The grave of Otis Eddy in Ithaca City Cemetery
Eddy’s commanding marker.

Otis Eddy (1787–1843) & Jeremiah Beebe (1790–1861)

When Ezra Cornell arrived in Ithaca in 1828, these local mill owners (namesakes of Eddy Street and Beebe Lake) were among his first employers.

With Eddy’s cotton mill on Cascadilla Gorge and Beebe’s flour and plaster mills on Fall Creek Gorge, Ezra’s work spanned the campus before there was any campus at all.

The tombstones for both men tower over their neighbors.


Edith Clifford Williams (1885–1971)

Williams—the granddaughter of founding trustee Josiah Williams—served as the Vet College’s first full-time librarian from 1923–46.

Edith Clifford Williams at age 13Rare and Manuscript Collections
Williams—known professionally as “Clifford”—at age 13.

Also a pioneering avant-garde artist and an associate of famed photographer Alfred Stieglitz, the Ithaca native had a decades-long friendship and romance with noted Chinese intellectual Hu Shih 1914, namesake of a North Campus residence hall.


Doctor Tarbell (1838–95)

Tarbell—who enrolled at Cornell’s opening but left after two years, when he was elected county clerk—was not a physician.

His name stems from his birth as the seventh son of a seventh son—a rarity that, per English folklore, bestows healing powers.

He fought with the Union Army in such critical battles as Bull Run, Antietam, and Chancellorsville.

Doctor Tarbell
Library of Congress

Notably, he was in Ford’s Theatre when Abraham Lincoln was shot—12 days before Cornell’s founding.


The Cornell Family

The final resting place of Ezra Cornell (1807–74) is the memorial antechapel added to Sage Chapel in 1883, but his remains were originally interred in the family vault at the City Cemetery.

(University benefactors John McGraw and his daughter Jennie were similarly relocated.)

In 1909, a family mausoleum was built in the much larger Lake View Cemetery—located across from Ithaca High School, and itself home to the graves of many local and University dignitaries, including astronomer Carl Sagan.

Cornell Family Mausoleum in Ithaca's Lake View Cemetery
The family mausoleum in Lake View cemetery includes numerous Cornell relations, including several relocated from the city facility.

Designed by Uris Library architect William Henry Miller, the impressive granite and marble tomb holds several generations of Ezra’s relations.

The Founder himself was clearly unafraid of ghostly spirits—choosing to build his home, Llenroc, adjacent to the City Cemetery.

(All cemetery photos by Sreang Hok / Cornell University.)

Published October 11, 2024


Comments

  1. Mike Parkinson, Class of 1975

    Corey thanks for this guide to the cemetery – an under appreciated Cornell and Ithaca gem!
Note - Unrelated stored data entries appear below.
First-principles data

1. Hf–Sc–Si–Al–O–N glass (21 at.% Hf, 9.7 at.% Sc, 6.9 at.% Si, 2.8 at.% Al, 29.8 at.% O and 29.8 at.% N): r²SCAN+rVV10 (remark: a learned potential made the glass; this method failed its lab check; its conductivities tend to be low) Allen-Feldman thermal conductivity at 600 K 0.933 W m-1 K-1
2. Ta–Ti–La–O glass (18.8 at.% Ta, 8 at.% Ti, 4 at.% La and 69.1 at.% O): r²SCAN+rVV10 (remark: a learned potential made the glass; this method failed its lab check; its conductivities tend to be low) Allen-Feldman thermal conductivity at 100 K 0.365 W m-1 K-1, Allen-Feldman thermal conductivity at 150 K 0.496 W m-1 K-1, Allen-Feldman thermal conductivity at 200 K 0.593 W m-1 K-1, Allen-Feldman thermal conductivity at 250 K 0.664 W m-1 K-1, Allen-Feldman thermal conductivity at 400 K 0.785 W m-1 K-1, Allen-Feldman thermal conductivity at 500 K 0.824 W m-1 K-1
3. Si–Mg–O glass (30.8 at.% Si, 3.8 at.% Mg and 65.4 at.% O): r²SCAN+rVV10 (remark: a learned potential made the glass; this method failed its lab check; its conductivities tend to be low) Allen-Feldman thermal conductivity at 600 K 1.17 W m-1 K-1
4. SiC:H glass (73 at.% Si, 14 at.% C and 13 at.% H, density 2.281 g/cm³): r²SCAN+rVV10 (remark: a learned potential made the glass; this method failed its lab check; its conductivities tend to be low) Allen-Feldman thermal conductivity at 600 K 0.734 W m-1 K-1
5. amorphous Ga62Zn38 oxide: r²SCAN+rVV10 (remark: a learned potential made the glass; this method failed its lab check; its conductivities tend to be low) Allen-Feldman thermal conductivity at 600 K 0.896 W m-1 K-1
6. InGeSe glass (atomic ratio In:Ge:Se = 17:23:60): r²SCAN+rVV10 (remark: a learned potential made the glass; this method failed its lab check; its conductivities tend to be low) Allen-Feldman thermal conductivity at 600 K 0.187 W m-1 K-1
7. Hf–Al–O–N glass (24.7 at.% Hf, 12.2 at.% Al, 54.3 at.% O and 8.8 at.% N): r²SCAN+rVV10 (remark: a learned potential made the glass; this method failed its lab check; its conductivities tend to be low) Allen-Feldman thermal conductivity at 100 K 0.370 W m-1 K-1, Allen-Feldman thermal conductivity at 150 K 0.528 W m-1 K-1, Allen-Feldman thermal conductivity at 200 K 0.655 W m-1 K-1, Allen-Feldman thermal conductivity at 250 K 0.752 W m-1 K-1, Allen-Feldman thermal conductivity at 400 K 0.915 W m-1 K-1, Allen-Feldman thermal conductivity at 500 K 0.967 W m-1 K-1
8. Si–La–O–N glass (30.8 at.% Si, 8.7 at.% La, 32.1 at.% O and 28.4 at.% N): r²SCAN+rVV10 (remark: a learned potential made the glass; this method failed its lab check; its conductivities tend to be low) Allen-Feldman thermal conductivity at 600 K 1.00 W m-1 K-1
9. AsSbSeS glass (atomic ratio As:Sb:Se:S = 13:20:56:11): r²SCAN+rVV10 (remark: a learned potential made the glass; this method failed its lab check; its conductivities tend to be low) Allen-Feldman thermal conductivity at 100 K 0.132 W m-1 K-1, Allen-Feldman thermal conductivity at 150 K 0.139 W m-1 K-1, Allen-Feldman thermal conductivity at 200 K 0.142 W m-1 K-1, Allen-Feldman thermal conductivity at 250 K 0.143 W m-1 K-1, Allen-Feldman thermal conductivity at 400 K 0.145 W m-1 K-1, Allen-Feldman thermal conductivity at 500 K 0.145 W m-1 K-1
10. amorphous Ta39La33Hf28 oxide: r²SCAN+rVV10 (remark: a learned potential made the glass; this method failed its lab check; its conductivities tend to be low) Allen-Feldman thermal conductivity at 100 K 0.373 W m-1 K-1, Allen-Feldman thermal conductivity at 150 K 0.495 W m-1 K-1, Allen-Feldman thermal conductivity at 200 K 0.584 W m-1 K-1, Allen-Feldman thermal conductivity at 250 K 0.648 W m-1 K-1, Allen-Feldman thermal conductivity at 400 K 0.752 W m-1 K-1, Allen-Feldman thermal conductivity at 500 K 0.784 W m-1 K-1
11. In–Hf–Si–O glass (21.8 at.% In, 8.9 at.% Hf, 6.3 at.% Si and 63 at.% O): r²SCAN+rVV10 (remark: a learned potential made the glass; this method failed its lab check; its conductivities tend to be low) Allen-Feldman thermal conductivity at 100 K 0.391 W m-1 K-1, Allen-Feldman thermal conductivity at 150 K 0.508 W m-1 K-1, Allen-Feldman thermal conductivity at 200 K 0.590 W m-1 K-1, Allen-Feldman thermal conductivity at 250 K 0.647 W m-1 K-1, Allen-Feldman thermal conductivity at 400 K 0.737 W m-1 K-1, Allen-Feldman thermal conductivity at 500 K 0.765 W m-1 K-1
12. La–Ta–Hf–O glass (32.4 at.% La, 3.4 at.% Ta, 2.3 at.% Hf and 61.8 at.% O): r²SCAN+rVV10 (remark: a learned potential made the glass; this method failed its lab check; its conductivities tend to be low) Allen-Feldman thermal conductivity at 100 K 0.418 W m-1 K-1, Allen-Feldman thermal conductivity at 150 K 0.540 W m-1 K-1, Allen-Feldman thermal conductivity at 200 K 0.619 W m-1 K-1, Allen-Feldman thermal conductivity at 250 K 0.669 W m-1 K-1, Allen-Feldman thermal conductivity at 400 K 0.742 W m-1 K-1, Allen-Feldman thermal conductivity at 500 K 0.763 W m-1 K-1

Wandering through observing Civil War and other sections could be a course itself. Hope that frosh now ensconced on North campus can be organized to tour and appreciate what many alumni did when we first landed in U Halls!

  2. Sarita Thakore

    It is interesting to know the history through this article. What a gem of people resting peacefully.

  3. M. Claire Myer, Class of 1984

    The cemetery was my back yard for two years when I lived at 522 Stewart Avenue. I often took meandering strolls there to explore the historic monuments, admire majestic trees and clear my head. Thank you for such an interesting piece about my former neighborhood!